When we run the script with this setting, it basically runs for a few seconds and exits from the script without generating anything, no report, no information as the old script before adding this, no error messages.

If we run $CMD directly in the script, it works as previously.
If I change “nsys launch” into “nsys profile” and set the options correctly, it generates a report with a period of about 3s. But the script exits very quickly and the server is not up. As a result, we can’t launch our replayer.

I also tried the script without "nsys start "/“nsys stop”. It’s the same. Nothing was coming out.

Can any expert from the community help on this? Thanks!

Does your script launch the predictor server and then terminate or does it stay running while the predictor is active?

If it terminates, I think what is happening is that nsys is tracing the script, and since the script probably does not contain any CUDA/nvtx, we are not collecting any results.

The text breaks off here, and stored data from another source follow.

PET-OMat-S (machine-learned potential) predicts that CoIr₃Sb₄Te₄ (R3, No. 146) ((0001) plane strained biaxially by +1.2%) (remark: without LO-TO splitting) has a highest phonon wavenumber at q = 0 (without LO–TO splitting) of 217 cm-1.
DFT-r2SCAN predicts that BaAuZnIn (R3m, No. 160) has a room-temperature resistivity of 63.0 uOhm cm.
DFT-r2SCAN predicts that HfRhPtPd (Pmmm) has a room-temperature resistivity of 20.2 uOhm cm.
DFT (LDA) predicts that Sr₂IrRuFe₂Sn₄ (C222, No. 21) has a net spin moment of 0.32 μ_B/atom.
DFT-HSE06 predicts that ZrNbGe₂Sb₂ (P4mm, No. 99) has a near-Fermi-level density of states (DOS, window half-width ≈ 0.2 eV) of 0.226 states/eV per atom.
DFT-HSE06 gives Au₂AgIn (I4/mmm, No. 139) a computed band-gap energy of 0.00 eV.
MACE-MPA-0 (machine-learned potential) predicts that tetragonal BaPbO3 (I4/mcm) (+2% biaxial strain in the (100) plane) (remark: without LO-TO splitting) has a highest phonon wavenumber at q = 0 (without LO–TO splitting) of 580 cm-1.
MN12-SX gives Ir₃Li (P4/mmm, No. 123) (fixed Ir₃Zn cell) a Fermi-surface average of v_F of 6.092 10⁵ m/s.
DFT-HSE06 gives Ga₅AlP₂As₄ (R3, No. 146) a computed lowest direct band-gap energy E_dir of 1.640 eV.
DFT-PBEsol gives AgCuSn (Cc, No. 9) a near-Fermi-level density of states (DOS, window half-width ≈ 0.2 eV) of 0.281 states/eV per atom, a direction-averaged Drude plasma frequency of 6.266 eV and a bulk resistivity × MFP, directional mean of 12.49 10⁻¹⁶ Ω m².
Experimentally, unstrained CdSe (P63mc) has a volume of 28.05 Å³/atom (diffraction). bond-order (force field) predicts that wurtzite CdSe ((101̄0) plane strained biaxially by -1%) has a mean atomic volume of 27.3 A^3/atom.
DFT-PBEsol predicts that beta-Al2TiO5 (Cmcm) (+1.5% biaxial strain in the (100) plane) has a mean atomic volume of 10.3 A^3/atom.
DFT (LDA) predicts that Ti₂Nb₃ (R3̄m, No. 166) (fixed Ti₂W₃ cell) has a near-Fermi-level density of states (DOS, window half-width ≈ 0.2 eV) of 1.516 states/eV per atom.
HISS gives Sc₄As₃S (Cmmm, No. 65) ((001) plane strained biaxially by +1%) a near-Fermi-level density of states (DOS, window half-width ≈ 0.2 eV) of 0.200 states/eV per atom, a strain-induced change in total energy of 2.561 meV per atom and an average in-plane stress (tensile positive) of 2.044 GPa.
OFR2 gives HfSe₃ (P2₁/m, No. 11) (uniaxially strained by +1.5% along [010]) a computed lowest direct band-gap energy E_dir of 0.814 eV.
As measured, unstrained GaAs (F-43m) has a volume of 22.59 Å³/atom (diffraction). BLYP gives zinc-blende GaAs (F4̄3m, No. 216) (uniaxially strained by +4.5% along [001]) a mean atomic volume of 26.1 A^3/atom.
DFT-HSE06 predicts that Rb₂PbSb₂ (Ibam, No. 72) has a computed lowest direct band-gap energy E_dir of 0.897 eV.
PET-OMat-S (machine-learned potential) predicts that MgYCu₂Si₂ (P3̄m1, No. 164) has a single-crystal elastic constant C44 of 51.09 GPa, a Poisson's ratio (Voigt–Reuss–Hill average) of 0.244, a polycrystalline longitudinal sound velocity of 5.808 km/s, a transverse sound velocity v_t of the polycrystalline aggregate of 3.379 km/s and a θ_D^el of 437.5 K.
OFR2 predicts that Zn₂SnSe₄ (I4̄, No. 82) has a hole effective mass (harmonic mean over directions) of 0.273 m_0.
DFT-PBEsol gives VIrCo (P63/mmc) (-1.5% biaxial strain in the (0001) plane) a computed band-gap energy of 0.00 eV.
Measurements on unstrained SrCu2SiS4 (trigonal) find a band gap of 3.4 eV. DFT-HSE06 gives SrCu₂SiS₄ (I4̄2m, No. 121) ((001) in-plane biaxial strain of +3.6%, no out-of-plane cell relaxation) a computed band-gap energy of 2.24 eV.
HSE12s gives Mo (Im-3m) (+1.5% uniaxial strain along [001]) a near-Fermi-level density of states (DOS, window half-width ≈ 0.2 eV) of 0.452 states/eV per atom and a Fermi-surface average of v_F of 9.402 10⁵ m/s.
N12-SX predicts that Sb₄S₅ (P2₁, No. 4) has a computed lowest direct band-gap energy E_dir of 2.263 eV.
DFT-r2SCAN gives LaLuZrGa₂ (F222, No. 22) a mean atomic volume of 24.9 A^3/atom.
DFT-PBEsol predicts that TiNbMoAl (P4mm, No. 99) has a bulk elastic modulus of 163 GPa.
DFT-PBEsol predicts that Na₃InI₂Cl₄ (P1̄, No. 2) ((001) plane strained biaxially by +1%) has a mean atomic volume of 29.4 A^3/atom.
HSE12s predicts that Y₂GeSi₂ (Immm, No. 71) has a softest optical mode frequency at q = 0 (negative if unstable) of 86.77 cm-1.
As measured, BiVO4 (phase not stated) has a refractive index of 2.45 (at 670 nm, mean index). DFT-r2SCAN predicts that BiVO₄ (C2/m, No. 12) has a softest optical mode frequency at q = 0 (negative if unstable) of -90.73 cm-1, a relative permittivity ε_r (electronic contribution, averaged over directions) of 4.904 and a zero-frequency electronic refractive index (directional average) of 2.215.
DFT-PBEsol predicts that TaNi6Cu (P-6m2) (remark: without LO-TO splitting) has a highest phonon wavenumber at q = 0 (without LO–TO splitting) of 287 cm-1.
r²SCAN+SOC predicts that Nb₂VCuAu (I4mm, No. 107) (remark: doubtful: it includes the strain energy of another functional's geometry) has an enthalpy of mixing ΔH_mix from the I4/mmm end members Nb₂VAu₂ and Nb₂VCu₂ of -23.28 meV per atom.
HSE03+SOC predicts that CsSnFBr2 (P21/m) (at 1.5 GPa) has a computed band-gap energy of 3.40 eV.
PET-OMAD-S (machine-learned potential) predicts that ordered In₀.₂₅Al₀.₇₅Sb₀.₅As₀.₅ (R3m, No. 160) has a softest optical mode frequency at q = 0 (negative if unstable) of 35.68 cm-1.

- SnBaTeO<sub>6</sub> [P312, no. 149]: HSE06 calculated smallest valence-to-conduction band separation at the same k-point 4.65 eV
- LiTa3O8 [P21/c]: HSE06 calculated smallest valence-to-conduction band separation at the same k-point 5.32 eV
- Ga<sub>2</sub>CaI<sub>6</sub> [P4<sub>2</sub>/m, no. 84]: r²SCAN+rVV10 calculated smallest valence-to-conduction band separation at the same k-point 2.88 eV
- Ti<sub>3</sub>CaSr<sub>2</sub>O<sub>9</sub> [P4/mmm, no. 123]: HSE06 calculated smallest valence-to-conduction band separation at the same k-point 3.79 eV, calculated band gap including spin-orbit coupling 3.36 eV
- In2O3 [Pbcn]: HSE06 calculated smallest valence-to-conduction band separation at the same k-point 2.48 eV; vs measured: In2O3 (cubic bixbyite, Ia-3): band gap = 2.7 eV (single crystal, photoemission)
- ottemannite Sn2S3 [Pnma]: HSE06+D3 calculated smallest valence-to-conduction band separation at the same k-point 1.11 eV, calculated band gap including spin-orbit coupling 1.05 eV, ρ 4.97 g/cm³, decomposition energy (negative if stable) 2 meV per atom; vs measured: band gap = 1.1 eV (single crystal, XPS and inverse photoemission), density = 4.806 g/cm³ (ottemannite, calculated from X-ray cell)
- MoRu<sub>3</sub>Ba<sub>12</sub>O<sub>28</sub> [P1, no. 1]: HSE06 calculated smallest valence-to-conduction band separation at the same k-point 0.53 eV
- TiCuF<sub>6</sub> [P-1, no. 2]: HSE06 calculated smallest valence-to-conduction band separation at the same k-point 4.72 eV, ρ 3.29 g/cm³, decomposition energy (negative if stable) -32 meV per atom
- Al<sub>2</sub>CuLiTe<sub>4</sub> [I-4, no. 82]: HSE06 calculated smallest valence-to-conduction band separation at the same k-point 2.55 eV
- RuK<sub>2</sub>ONBr<sub>5</sub> [Pnma, no. 62]: HSE06 calculated smallest valence-to-conduction band separation at the same k-point 3.11 eV
- MoGaO<sub>3</sub> [P2<sub>1</sub>/m, no. 11]: r²SCAN+U+rVV10 calculated smallest valence-to-conduction band separation at the same k-point 2.25 eV
- Zn<sub>2</sub>MgSe<sub>3</sub> [Cc, no. 9]: HSE06 calculated smallest valence-to-conduction band separation at the same k-point 2.79 eV
- TaCuTeO<sub>6</sub> [C2/m, no. 12], non-spin-polarized: HSE06 calculated smallest valence-to-conduction band separation at the same k-point 1.13 eV, ρ 6.60 g/cm³
- BeCaO<sub>2</sub> [I-42d, no. 122]: HSE06 calculated smallest valence-to-conduction band separation at the same k-point 6.74 eV, ρ 3.33 g/cm³, decomposition energy (negative if stable) 189 meV per atom
- Sr2La8ZrSi5O26 [P1]: HSE06 calculated smallest valence-to-conduction band separation at the same k-point 5.90 eV, calculated band gap including spin-orbit coupling 5.90 eV
- Ga<sub>3</sub>InN<sub>4</sub> [Cm, no. 8]: HSE06 calculated smallest valence-to-conduction band separation at the same k-point 2.18 eV, calculated band gap including spin-orbit coupling 2.18 eV; vs measured: In0.25Ga0.75N (alloy, wurtzite, P63mc): band gap = 2.71 eV (film, spectroscopic ellipsometry); Ga3InN4 (alloy, P63mc): band gap = 2.55 eV (film, 105 nm, 295 K, optical transmission)
- Zr3GeO8 [I-42m]: r²SCANh calculated smallest valence-to-conduction band separation at the same k-point 5.72 eV, ρ 6.02 g/cm³, decomposition energy (negative if stable) 3 meV per atom
- GeF3 [Fm-3m]: HSE06 calculated smallest valence-to-conduction band separation at the same k-point 5.81 eV, calculated band gap including spin-orbit coupling 5.15 eV
- CdZn2Se2S [Cmc21]: HSE06 calculated smallest valence-to-conduction band separation at the same k-point 2.37 eV, calculated band gap including spin-orbit coupling 2.28 eV
- HfBa<sub>2</sub>O<sub>4</sub> [I4/mmm, no. 139]: r²SCAN calculated smallest valence-to-conduction band separation at the same k-point 4.04 eV
- Ga<sub>5</sub>Sc<sub>3</sub>O<sub>12</sub> [Cm, no. 8]: HSE06 calculated smallest valence-to-conduction band separation at the same k-point 4.87 eV, calculated band gap including spin-orbit coupling 4.86 eV
- Ti<sub>2</sub>In<sub>2</sub>O<sub>7</sub> [C2/m, no. 12]: HSE06 calculated smallest valence-to-conduction band separation at the same k-point 4.86 eV
- orthorhombic ZnGeN<sub>2</sub> [Pna2<sub>1</sub>, no. 33]: HSE06 calculated smallest valence-to-conduction band separation at the same k-point 3.25 eV; vs measured: band gap = 3.4 eV (direct)
- HfY<sub>2</sub>O<sub>5</sub> [Cmcm, no. 63]: HSE06 calculated smallest valence-to-conduction band separation at the same k-point 5.96 eV, ρ 5.87 g/cm³, decomposition energy (negative if stable) 30 meV per atom
- Nb<sub>3</sub>CuO<sub>8</sub> [P2<sub>1</sub>/c, no. 14]: r²SCANh calculated smallest valence-to-conduction band separation at the same k-point 1.61 eV, calculated band gap including spin-orbit coupling 1.53 eV, ρ 5.63 g/cm³, decomposition energy (negative if stable) 18 meV per atom; vs measured: smallest direct gap = 1.45 eV (powder, optical absorption edge), band gap = 1.27 eV (powder, optical absorption edge)
- Na<sub>4</sub>OBr<sub>2</sub> [I4/mmm, no. 139]: HSE06 calculated smallest valence-to-conduction band separation at the same k-point 3.51 eV
- In<sub>20</sub>Bi<sub>11</sub>SbSe<sub>48</sub> [F222, no. 22]: HSEsol calculated smallest valence-to-conduction band separation at the same k-point 1.77 eV, calculated band gap including spin-orbit coupling 1.37 eV, ρ 6.38 g/cm³, decomposition energy (negative if stable) 89 meV per atom
- CdSbP [C2]: HSE06+D3 calculated smallest valence-to-conduction band separation at the same k-point 1.52 eV, calculated band gap including spin-orbit coupling 0.68 eV, ρ 5.88 g/cm³, decomposition energy (negative if stable) 73 meV per atom
- ZnSmCsTe<sub>3</sub> [Cmcm, no. 63]: HSE06 (remark: 4f levels left out) calculated smallest valence-to-conduction band separation at the same k-point 2.07 eV, calculated band gap including spin-orbit coupling 1.79 eV
- In<sub>4</sub>CdSb<sub>4</sub>S [Cm, no. 8]: HSE06 calculated smallest valence-to-conduction band separation at the same k-point 0.47 eV, calculated band gap including spin-orbit coupling 0.31 eV
- Sr3Ta2O8 [C2/c]: HSE06 calculated smallest valence-to-conduction band separation at the same k-point 5.67 eV, ρ 6.28 g/cm³, decomposition energy (negative if stable) 48 meV per atom
- NbScO<sub>4</sub> [Cmc2<sub>1</sub>, no. 36]: HSE06 calculated smallest valence-to-conduction band separation at the same k-point 4.56 eV, calculated band gap including spin-orbit coupling 4.56 eV; vs measured: NbScO4 (monoclinic wolframite-type, P2/c): band gap = 4.8 eV (powder, UV-vis diffuse reflectance)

Computed values

HgTeI (C2/m) by r2SCAN+SOC -> valence spin splitting 0.00 meV, valence spin splitting coefficient α 0.00 eV Å, conduction spin splitting 0.00 meV, conduction spin splitting coefficient α 0.00 eV Å
LuBi$_{2}$O$_{4}$I (P4/mmm) by r2SCAN+SOC -> valence spin splitting 0.00 meV, valence spin splitting coefficient α 0.00 eV Å, conduction spin splitting 0.00 meV, conduction spin splitting coefficient α 0.00 eV Å
Rb$_{2}$CeSnS$_{4}$ (P2/m) by r2SCAN+SOC -> valence spin splitting 0.00 meV, valence spin splitting coefficient α 0.00 eV Å, conduction spin splitting 0.00 meV, conduction spin splitting coefficient α 0.00 eV Å
CsK$_{2}$OCl (P4/mmm) by r2SCAN+SOC -> valence spin splitting 0.00 meV, valence spin splitting coefficient α 0.00 eV Å, conduction spin splitting 0.00 meV, conduction spin splitting coefficient α 0.00 eV Å
Rb$_{3}$AcBi$_{2}$O$_{6}$ (P$\bar{3}$m1) by r2SCAN+SOC -> valence spin splitting 0.00 meV, valence spin splitting coefficient α 0.00 eV Å, conduction spin splitting 0.00 meV, conduction spin splitting coefficient α 0.00 eV Å
Rb$_{2}$Y$_{2}$TiSe$_{6}$ (C2/m) by r2SCAN+SOC -> valence spin splitting 0.00 meV, valence spin splitting coefficient α 0.00 eV Å, conduction spin splitting 0.00 meV, conduction spin splitting coefficient α 0.00 eV Å
Cs$_{2}$CaMgSb$_{2}$ (P$\bar{4}$m2) by r2SCAN+SOC -> valence spin splitting 0.00 meV, conduction spin splitting 0.00 meV, conduction spin splitting coefficient α 0.12 eV Å
RbGaHfBr6 (P-31c) by r2SCAN+SOC -> valence spin splitting 0.00 meV, valence spin splitting coefficient α 0.00 eV Å, conduction spin splitting 0.00 meV, conduction spin splitting coefficient α 0.00 eV Å
durangite (NaAl(AsO$_{4}$)F) by r2SCAN+SOC -> valence spin splitting 0.00 meV, valence spin splitting coefficient α 0.00 eV Å, conduction spin splitting 0.00 meV, conduction spin splitting coefficient α 0.00 eV Å
CaBi$_{2}$SnO$_{8}$ (Cmmm) by r2SCAN+SOC -> valence spin splitting 0.00 meV, valence spin splitting coefficient α 0.00 eV Å, conduction spin splitting 0.00 meV, conduction spin splitting coefficient α 0.00 eV Å
Ca$_{2}$GeAs$_{2}$ (Cmc2$_{1}$) by r2SCAN+SOC -> valence spin splitting 15 meV, conduction spin splitting 0.00 meV
TlBiP$_{2}$Se$_{6}$ (P2$_{1}$/c) by r2SCAN+SOC -> valence spin splitting 0.00 meV, valence spin splitting coefficient α 0.00 eV Å, conduction spin splitting 0.00 meV, conduction spin splitting coefficient α 0.00 eV Å
C$_{16}$H$_{12}$N$_{2}$S (P$\bar{1}$) by r2SCAN+SOC -> valence spin splitting 0.00 meV, valence spin splitting coefficient α 0.00 eV Å, conduction spin splitting 0.00 meV, conduction spin splitting coefficient α 0.00 eV Å
Bi$_{2}$O$_{2}$ICl (P4mm) by r2SCAN+SOC -> valence spin splitting 14 meV, valence spin splitting coefficient α 0.41 eV Å, conduction spin splitting 39 meV, conduction spin splitting coefficient α 0.58 eV Å
Rb$_{3}$ScCl$_{6}$ (Fm$\bar{3}$m) by r2SCAN+SOC -> valence spin splitting 0.00 meV, valence spin splitting coefficient α 0.00 eV Å, conduction spin splitting 0.00 meV, conduction spin splitting coefficient α 0.00 eV Å
Sr3P4 (Fdd2) by r2SCAN+SOC -> valence spin splitting 0.00 meV, conduction spin splitting 0.00 meV
C$_{9}$H$_{8}$N$_{3}$O$_{5}$SV (P2$_{1}$/m) by r2SCAN+SOC -> valence spin splitting 0.00 meV, valence spin splitting coefficient α 0.00 eV Å, conduction spin splitting 0.00 meV, conduction spin splitting coefficient α 0.00 eV Å
Y$_{2}$Bi$_{2}$O$_{7}$ (P2$_{1}$) by r2SCAN+SOC -> valence spin splitting 3 meV, conduction spin splitting 5 meV
K$_{6}$Mg$_{2}$O$_{5}$ (C2/m) by r2SCAN+SOC -> valence spin splitting 0.00 meV, valence spin splitting coefficient α 0.00 eV Å, conduction spin splitting 0.00 meV, conduction spin splitting coefficient α 0.00 eV Å
Li$_{6}$NClF$_{2}$ (C2/m) by r2SCAN+SOC -> valence spin splitting 0.00 meV, valence spin splitting coefficient α 0.00 eV Å, conduction spin splitting 0.00 meV, conduction spin splitting coefficient α 0.00 eV Å
Al$_{2}$O$_{3}$ (P2$_{1}$/m) by r2SCAN+SOC -> valence spin splitting 0.00 meV, valence spin splitting coefficient α 0.00 eV Å, conduction spin splitting 0.00 meV, conduction spin splitting coefficient α 0.00 eV Å
Ag3ScCl6 (R-3) by r2SCAN+SOC -> valence spin splitting 0.00 meV, valence spin splitting coefficient α 0.00 eV Å, conduction spin splitting 0.00 meV, conduction spin splitting coefficient α 0.00 eV Å
RbRuAsO$_{6}$ (P312) by r2SCAN+SOC -> valence spin splitting 11 meV, conduction spin splitting 150 meV
Na$_{3}$AlSe$_{3}$ (P2$_{1}$/c) by r2SCAN+SOC -> valence spin splitting 0.00 meV, valence spin splitting coefficient α 0.00 eV Å, conduction spin splitting 0.00 meV, conduction spin splitting coefficient α 0.00 eV Å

Calculated properties

Q: What does r²SCAN give for Ca3Pd6Bi5 [Immm, No. 71]?
A: The density ρ is 9.37 g/cm3, the formation energy with respect to competing phases is 26 meV/atom, the cohesive energy is 3.61 eV per atom and the DOS at the Fermi level is 0.42 per eV per atom.

Q: What does r²SCAN give for AlTaO4 [C2/m]?
A: The density ρ is 6.41 g/cm3, the formation energy with respect to competing phases is 7 meV/atom and the cohesive energy is 7.02 eV per atom.
Experiment gives AlTaO4 (alumotantite, Pbcn) a density of 7.47 g/cm³.

Q: What does r²SCAN give for Y5Co5Ga [Cmcm, No. 63]?
A: The density ρ is 6.16 g/cm3, the formation energy with respect to competing phases is 51 meV/atom, the cohesive energy is 4.47 eV per atom and the DOS at the Fermi level is 0.61 per eV per atom.

Q: What does r²SCAN give for TbPdGa [Pnma, No. 62]?
A: The density ρ is 9.47 g/cm3, the formation energy with respect to competing phases is -37 meV/atom and the DOS at the Fermi level is 0.54 per eV per atom.

Task: estimate the r2SCAN+rVV10 result for Hg3Bi4Sb2 [P-1].
Answer: density ρ 10.11 g/cm3, formation energy with respect to competing phases 56 meV/atom, cohesive energy 1.95 eV per atom and DOS at the Fermi level 0.29 per eV per atom

Q: What does r2SCAN+rVV10 give for ZnHf6N3 [P21/m, No. 11]?
A: The density ρ is 12.96 g/cm3, the formation energy with respect to competing phases is 94 meV/atom, the cohesive energy is 6.87 eV per atom and the DOS at the Fermi level is 0.44 per eV per atom.

Task: estimate the r²SCAN result for V4W3 [I4/mmm, No. 139].
Answer: density ρ 12.48 g/cm3, formation energy with respect to competing phases 17 meV/atom, cohesive energy 6.14 eV per atom and DOS at the Fermi level 1.03 per eV per atom

Task: estimate the r2SCAN+rVV10 result for cubic BaSnO3.
Answer: density ρ 7.23 g/cm3, formation energy with respect to competing phases -41 meV/atom and cohesive energy 5.41 eV per atom
When it is measured, the density is 7.24 g/cm³.

Q: What does r²SCAN give for Mo11NiSi24 [P1, No. 1]?
A: The density ρ is 6.21 g/cm3, the formation energy with respect to competing phases is 90 meV/atom and the cohesive energy is 5.33 eV per atom.

Q: What does r2SCAN+rVV10 give for Th2In [I4/mcm, No. 140]?
A: The density ρ is 10.56 g/cm3, the formation energy with respect to competing phases is 14 meV/atom, the cohesive energy is 5.39 eV per atom and the DOS at the Fermi level is 0.80 per eV per atom.

Q: What does r2SCAN+rVV10 give for wurtz-stannite Li2CdGeS4?
A: The density ρ is 3.24 g/cm3, the formation energy with respect to competing phases is -11 meV/atom and the cohesive energy is 3.61 eV per atom.

Q: What does r2SCAN+D4 give for BiGeTe3 [R-3, No. 148]?
A: The density ρ is 6.41 g/cm3 and the formation energy with respect to competing phases is -35 meV/atom.

Task: estimate the r²SCAN result for In4GeSb2Te [I-4, No. 82].
Answer: density ρ 5.52 g/cm3, formation energy with respect to competing phases 1 meV/atom and cohesive energy 2.85 eV per atom

Q: What does r2SCAN+rVV10 give for Mg5Te4Se [P3m1, No. 156]?
A: The density ρ is 3.71 g/cm3, the formation energy with respect to competing phases is 19 meV/atom and the cohesive energy is 3.28 eV per atom.

Task: estimate the r²SCAN result for Na2ZnS2 [Ibam, No. 72].
Answer: density ρ 2.80 g/cm3, formation energy with respect to competing phases 10 meV/atom and cohesive energy 3.08 eV per atom

Q: What does r²SCAN give for Gd2MgO4 [Pnma]?
A: The density ρ is 7.16 g/cm3, the formation energy with respect to competing phases is 223 meV/atom and the cohesive energy is 6.30 eV per atom.

Task: estimate the r2SCAN+rVV10 result for GeAsTe3 [P21/m].
Answer: density ρ 6.15 g/cm3, formation energy with respect to competing phases 52 meV/atom, cohesive energy 2.91 eV per atom and DOS at the Fermi level 0.35 per eV per atom

Q: What does r2SCAN+rVV10 give for HfCuSiAs [P4/nmm]?
A: The density ρ is 9.12 g/cm3, the formation energy with respect to competing phases is 2 meV/atom, the cohesive energy is 5.29 eV per atom and the DOS at the Fermi level is 0.15 per eV per atom.

Q: What does r²SCAN give for GdOF [R-3m]?
A: The density ρ is 7.70 g/cm3, the formation energy with respect to competing phases is -43 meV/atom and the cohesive energy is 6.69 eV per atom.
In the lab, GdOF (phase not stated) shows a density of 7.67 g/cm³.

Task: estimate the HSE result for LaGd15Cu16O48 [R32].
Answer: density ρ 8.17 g/cm3 and formation energy with respect to competing phases 120 meV/atom

Q: What does r²SCAN give for V2AlC MAX phase [P63/mmc, No. 194]?
A: The density ρ is 4.95 g/cm3, the formation energy with respect to competing phases is -37 meV/atom, the cohesive energy is 5.73 eV per atom and the DOS at the Fermi level is 0.59 per eV per atom.
Measurements on it find a density of 4.81 g/cm³ (polycrystal).

Task: estimate the r²SCAN result for AuZr15O32 [I-42m, No. 121].
Answer: density ρ 6.34 g/cm3, formation energy with respect to competing phases 91 meV/atom and cohesive energy 7.17 eV per atom

Q: What does r2SCAN+U give for Ca3Co16VO32 [P1]?
A: The density ρ is 4.67 g/cm3 and the formation energy with respect to competing phases is 126 meV/atom.

Task: estimate the r²SCAN result for PdCu [I41/amd, No. 141].
Answer: density ρ 10.59 g/cm3, formation energy with respect to competing phases 23 meV/atom, cohesive energy 4.10 eV per atom and DOS at the Fermi level 0.24 per eV per atom

Task: estimate the r2SCAN+rVV10 result for CsCd(NO3)Br2 [P63/mmc, No. 194].
Answer: density ρ 3.76 g/cm3, formation energy with respect to competing phases 46 meV/atom and cohesive energy 3.36 eV per atom

Task: estimate the r²SCAN result for Mg2NiO3 [C2/m].
Answer: density ρ 4.67 g/cm3, formation energy with respect to competing phases 17 meV/atom and cohesive energy 5.14 eV per atom

Task: estimate the r²SCAN result for Sc3ReO [Pm-3m, No. 221].
Answer: density ρ 6.97 g/cm3, formation energy with respect to competing phases 121 meV/atom, cohesive energy 5.77 eV per atom and DOS at the Fermi level 0.69 per eV per atom

Task: estimate the r²SCAN result for Sc5As4S [Immm, No. 71].
Answer: density ρ 4.63 g/cm3, formation energy with respect to competing phases 3 meV/atom, cohesive energy 5.17 eV per atom and DOS at the Fermi level 0.20 per eV per atom

Q: What does r²SCAN give for Sr2ZnMoO6 [I4/m]?
A: The density ρ is 5.79 g/cm3, the formation energy with respect to competing phases is 2 meV/atom and the cohesive energy is 5.35 eV per atom.

Task: estimate the r²SCAN result for Ca3Rh4Ga4 [I-43m].
Answer: density ρ 6.15 g/cm3, formation energy with respect to competing phases 31 meV/atom, cohesive energy 4.32 eV per atom and DOS at the Fermi level 0.30 per eV per atom

Task: estimate the r²SCAN result for Y6Bi17IrO36 [P1, No. 1].
Answer: density ρ 7.83 g/cm3, formation energy with respect to competing phases 103 meV/atom and cohesive energy 4.71 eV per atom

Task: estimate the r2SCAN+rVV10 result for AgCdInPo3 [C2221, No. 20].
Answer: density ρ 7.21 g/cm3, formation energy with respect to competing phases 43 meV/atom, cohesive energy 2.60 eV per atom and DOS at the Fermi level 0.00 per eV per atom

are you catching stdout/err?

I don’t think it launches the predictor server as the script terminates very quickly, within several seconds. There is no stdout/err in the terminal. Even I added “2>&1 | tee server.log” to generate a log file, it didn’t generate anything.

Even when I tried the following two ways to run nsys, they didn’t work:
nsys launch -w true -t cuda,nvtx,cudnn,cublas ./launch_server.sh
where launch_server.sh is the script which can run successfully itself.

nsys launch -w true -t cuda,nvtx,cudnn,cublas /root/jasonjk/bin/predictor_run
where predictor_run is the executable in a binary format

In either case, the command existed in less than 10 seconds and left nothing on screen or in the empty log file.

Hi @AlbertHu, nsys launch is meant to be used with nsys start. If you want to profile the application immediately after it starts, please try nsys profile instead of nsys launch. More details here in the user guide: User Guide :: Nsight Systems Documentation

I have a separate script for nsys start and nsys stop as I want to profile the application after I launch the replayer. However, I have to launch the predictor server before I launch the replayer on a second GPU server. My question is about making nsys work with my application first.

I actually tried “nsys profile”. See my original post about it.

This behaviour is likely to be your application crashing when Nsight Systems is actively profiling it, we’re experiencing the same issue sometimes, and attaching gdb to your predictor binary as it gets spun up by Nsight Systems may be helpful here in order to identify why your application is exiting.